This post summarizes results of performance benchmarking some databases. For our test, we use a dataset similar to the Star Schema Benchmark and evaluate the performance on following queries:
- what is the time to insert a line order item?
- what is the time to fetch all the line orders for a customer?
we created a dataset with 44 M line orders. All databases (except Datastore which is serverless) use 8 vCPU and 32 GB RAM. For MySQL this resulted in a table with data_length = 7,269,679,104 bytes. below are the results:
| Task | MySQL | AlloyDB | MongoDB | RocksDB | Google Datastore | BigTable |
| Load all 44 M rows | 30 min 35.524 sec (24,491 rows/s) | 17 min 53.975 s (41,857 rows/s) | 10 min 5s | 8 min 12 s | 140 min | 17 min 39 s |
| Time to insert new row | 5 ms | 5 ms | 1 ms | < 1 ms | 115 ms | 1000 ms |
| Time to fetch all line orders corresponding to a customer | 1-2 ms | 2 ms | 9 ms | 8 ms | 134 ms | 700 ms |
| How data was loaded | LOAD DATA LOCAL INFILE | \copy FROM ... | Node.js | |||
| How tests were done | MySQL CLI | AlloyDB CLI (Postgres) | MongoDB CLI | RocksJava | Node.js | Java |
Overall, MySQL, AlloyDB, RocksDB and MongoDB perform close to each other and the numbers are inconclusive so as to suggest one over the other. The results confirm the belief that B-Tree based databases are optimized for minimizing the seek time to read whereas Log Structured Merge Tree (SS Table) databases are optimized for write throughput.
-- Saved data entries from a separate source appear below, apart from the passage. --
Compound	Space group	System	Functional	Formation energy E_f [eV]
orthorhombic Sn2Hg	Cmcm	neutral Sn-site vacancy, Sn-rich chemical potentials	ML-r2SCAN	0.31
orthorhombic ZnMg8Ra3O12	Immm	neutral Mg-site vacancy, Mg-rich chemical potentials	ML-r2SCAN	7.20
Y2Os3Si5	Pnnm	neutral Y vacancy, Y-rich	ML-r2SCAN	4.41
tetragonal HgOs4Zr5	P4/mmm	neutral Hg-site vacancy, Hg-rich chemical potentials	ML-r2SCAN	1.29
Ba2Mg12O5	R-3m	neutral Mg vacancy, Mg-rich	ML-r2SCAN	0.52
tetragonal Cd2AsCl	I-42d	neutral Cl-site vacancy, Cl-rich chemical potentials	ML-r2SCAN	2.88
rhombohedral Ti2CN	R-3m	neutral N-site vacancy, N-rich chemical potentials	ML-r2SCAN	2.95
Ba3Cu4Bi4	Immm	neutral Ba vacancy, Ba-rich	ML-r2SCAN	3.09
orthorhombic Zr2O9As2	Cmce	neutral O-site vacancy, O-rich chemical potentials	ML-r2SCAN	2.32
cubic Ga4Cu4Ca3	I-43m	neutral Ca-site vacancy, Ca-rich chemical potentials	ML-r2SCAN	2.25
orthorhombic PaMnNaS4	Imma	neutral S-site vacancy, S-rich chemical potentials	ML-r2SCAN	3.48
Co2OsO3	Cmcm	neutral O vacancy, O-rich	ML-r²SCAN+rVV10	3.57
orthorhombic AlPdNb	Pnma	neutral Pd-site vacancy, Pd-rich chemical potentials	ML-r2SCAN	2.80
BeGeTe	P3m1	neutral Be vacancy, Be-rich	ML-r²SCAN+rVV10	1.09
monoclinic C20H18FeO	P2_1	neutral O-site vacancy, O-rich chemical potentials	ML-r²SCAN+U	3.85
Sr2Pd2Pb	Fdd2	neutral Pd vacancy, Pd-rich	ML-r2SCAN	1.04
monoclinic Cu4Mg5Si6P5O30	C2	neutral O-site vacancy, O-rich chemical potentials	ML-r²SCAN+U	3.83
monoclinic SnCu2Rb2Te4	C2/c	neutral Cu-site vacancy, Cu-rich chemical potentials	ML-r2SCAN	0.27
orthorhombic BaNaN	Pnma	neutral N-site vacancy, N-rich chemical potentials	ML-r2SCAN	1.28
cubic IrTa3	Pm-3n	neutral Ta-site vacancy, Ta-rich chemical potentials	ML-r2SCAN	3.50
hexagonal Ce3MgN4	P-6m2	neutral N-site vacancy, N-rich chemical potentials	ML-r2SCAN	2.70
monoclinic PuO5Se	P2_1/m	neutral O-site vacancy, O-rich chemical potentials	ML-r2SCAN	1.76
tetragonal Ga2BeSiN4	I-4	neutral N-site vacancy, N-rich chemical potentials	ML-r2SCAN	4.82
monoclinic Zr4SiGe2Pt2Rh4	C2	neutral Pt-site vacancy, Pt-rich chemical potentials	ML-r2SCAN	3.12
La2Pd2Se	R-3m	neutral Pd vacancy, Pd-rich	ML-r²SCAN+rVV10	1.02
orthorhombic NiPd	Pnma	neutral Pd-site vacancy, Pd-rich chemical potentials	ML-r2SCAN	1.38
trigonal Mg3Sb2 (magnesium antimonide)	P-3m1	neutral Mg-site vacancy, Mg-rich chemical potentials	ML-r²SCAN+rVV10	1.51
monoclinic Rh4Ga4Cu6YAmO24	P2/m	neutral Cu-site vacancy, Cu-rich chemical potentials	ML-r2SCAN	2.94
monoclinic In2Hg5S8	C2	neutral In-site vacancy, In-rich chemical potentials	ML-r²SCAN+rVV10	3.83
monoclinic Fe2Cs8O7	P2_1/c	neutral O-site vacancy, O-rich chemical potentials	ML-r²SCAN+U	4.10
Lu2Ti9Al3H13	P2	neutral Ti vacancy, Ti-rich	ML-r2SCAN	2.11
orthorhombic Rh5Ga19Mn	Pnna	neutral Mn-site vacancy, Mn-rich chemical potentials	ML-r2SCAN	1.10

Values estimated by a neural network for known or invented materials

Formula  Method  Gibbs energy of GB segregation [eV]
Co with Cd in solid solution (650 K)  ML-r2SCAN  -0.67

Values estimated by a neural network for materials that may not exist:

Calculations on Hf1 La2 O5 (Pnma) with ML-HSE06 hybrid DFT yield a high-frequency relative permittivity of 3.84.
Calculations on Ag1 Cu1 Na2 S8 Sr2 (Imm2) with ML-HSE06 hybrid DFT yield a high-frequency relative permittivity of 5.13.
Calculations on Ca1 O4 Te1 (C2221) with ML-r2SCAN meta-GGA yield an ε∞ (r2SCAN) of 3.35.
With ML-r2SCAN meta-GGA, we obtain for Ag1 K1 Se3 Zr1 (Cmcm) an ε∞ (r2SCAN) of 8.6.
With ML-r2SCAN meta-GGA, we obtain for Cl2 I2 Mg1 Na1 Rb1 (Pnma) an ε∞ (r2SCAN) of 2.72.
Calculations on As2 O5 (C2/m) with ML-r2SCAN meta-GGA yield a high-frequency relative permittivity of 3.43.
With ML-HSE06 hybrid DFT, we obtain for F12 Na6 P1 (P-1) a high-frequency relative permittivity of 1.92.
With ML-HSE06 hybrid DFT, we obtain for Al3 Cl4 F8 La1 (P3) a high-frequency relative permittivity of 2.35.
Neural-network predictions for materials that may not exist (not first-principles results)

Calculations on a (010)-oriented La4 Sc1 Y1 surface in No. 65 with ML-r²SCAN yield a direction-averaged surface stress (tensile positive) of 0.57 N/m.
Calculations on a (112)-oriented C1 Rh3 surface in No. 63 with ML-r²SCAN yield a direction-averaged surface stress (tensile positive) of 3.01 N/m.
Calculations on a (112)-oriented Al9 Ir4 Ni3 O11 surface in No. 123 with ML-r²SCAN yield a direction-averaged surface stress (tensile positive) of 2.22 N/m.
Calculations on a (001)-oriented As5 Tb1 surface in No. 11 with ML-r²SCAN yield a direction-averaged surface stress (tensile positive) of 0.22 N/m.
With ML-r²SCAN, we obtain for a (110)-oriented ordered K0.5Li0.5F surface in No. 15 a direction-averaged surface stress (tensile positive) of 0.12 N/m.
Calculations on a (2-1-11)-oriented Am6 O1 surface in No. 162 with ML-r²SCAN yield a direction-averaged surface stress (tensile positive) of 0.40 N/m.
With ML-r²SCAN, we obtain for the (010) surface of BO2 in C2/m a direction-averaged surface stress (tensile positive) of 0.07 N/m.
With ML-r²SCAN, we obtain for the (101) surface of YMg in P4/mmm a direction-averaged surface stress (tensile positive) of 0.66 N/m.
Calculations on the (112) surface of La2MgZn4Al3 in P-4m2 with ML-r²SCAN yield a direction-averaged surface stress (tensile positive) of 0.79 N/m.
Calculations on a (001)-oriented Au2 O4 Sr1 surface in No. 88 with ML-r²SCAN yield a direction-averaged surface stress (tensile positive) of -0.53 N/m.
Calculations on the (10-12) surface of BaZn2 in P6/mmm with ML-r²SCAN yield a direction-averaged surface stress (tensile positive) of 0.24 N/m.
Calculations on the (010) surface plane of silicon mononitride (SiN) in No. 42 with ML-r2SCAN+rVV10 yield a direction-averaged surface stress (tensile positive) of -0.03 N/m.
Calculations on a (103)-oriented Ag1 La2 Li2 surface in No. 141 with ML-r²SCAN yield a direction-averaged surface stress (tensile positive) of 0.29 N/m.
Calculations on the (010) surface of GaAl4Sb5 in Imm2 with ML-r2SCAN+rVV10 yield a direction-averaged surface stress (tensile positive) of 0.57 N/m.
Calculations on a (10-12)-oriented Au1 Ba1 Bi1 surface in No. 194 with ML-r2SCAN+rVV10 yield a direction-averaged surface stress (tensile positive) of 0.31 N/m.
Calculations on a (110)-oriented O8 V5 surface in No. 12 with ML-r2SCAN+U yield a direction-averaged surface stress (tensile positive) of 0.28 N/m.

At the ML-r²SCAN level, a (201) slab of monoclinic sodium aluminum iridium selenide Na2Al2Ir2Se7 (space group C2) shows an E_vac − E_VBM of 4.81 eV.
At the ML-r2SCAN+rVV10 with HSE06 band edges level, monolayer h-BN on Ti2CCl2 (remark: this method failed a lab check) shows an electron barrier height of 3.68 eV.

ML estimates (not first-principles results).

Within ML-DFT-r2SCAN, As1 Mg1 Pd1 (I4/mmm, #139) is found to have an ε2 at 5 eV excluding the intraband (Drude) term of 7.90. Within ML-DFT-r2SCAN, Cu4 Fe3 Nd4 Ni9 (I4mm, #107) is found to have an ε2 at 5 eV excluding the intraband (Drude) term of 6.47.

Values estimated by a neural network.

With ML-r2SCAN+rVV10 with HSE06 band edges, we obtain for monolayer SnO on TaS2 (remark: this method failed a lab check) a barrier height Φ_Bn of 3.3 eV.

The times for Datastore and BigTable are significantly higher presumably because they include the overhead of a network call. However, the network call happens in case of MySQL also when using the CLI (MySQL client calls remote MySQL server) and when we benchmarked MySQL with a Node.js application using the mysql2 driver, response times were practically the same as when using the CLI.
For MySQL there is almost a 6x improvement (in time) if the records are inserted in PK order, not to mention reduced data size (data_length). See this for example.
The results are not intended to suggest any database over another. There are many other factors to consider when making a decision.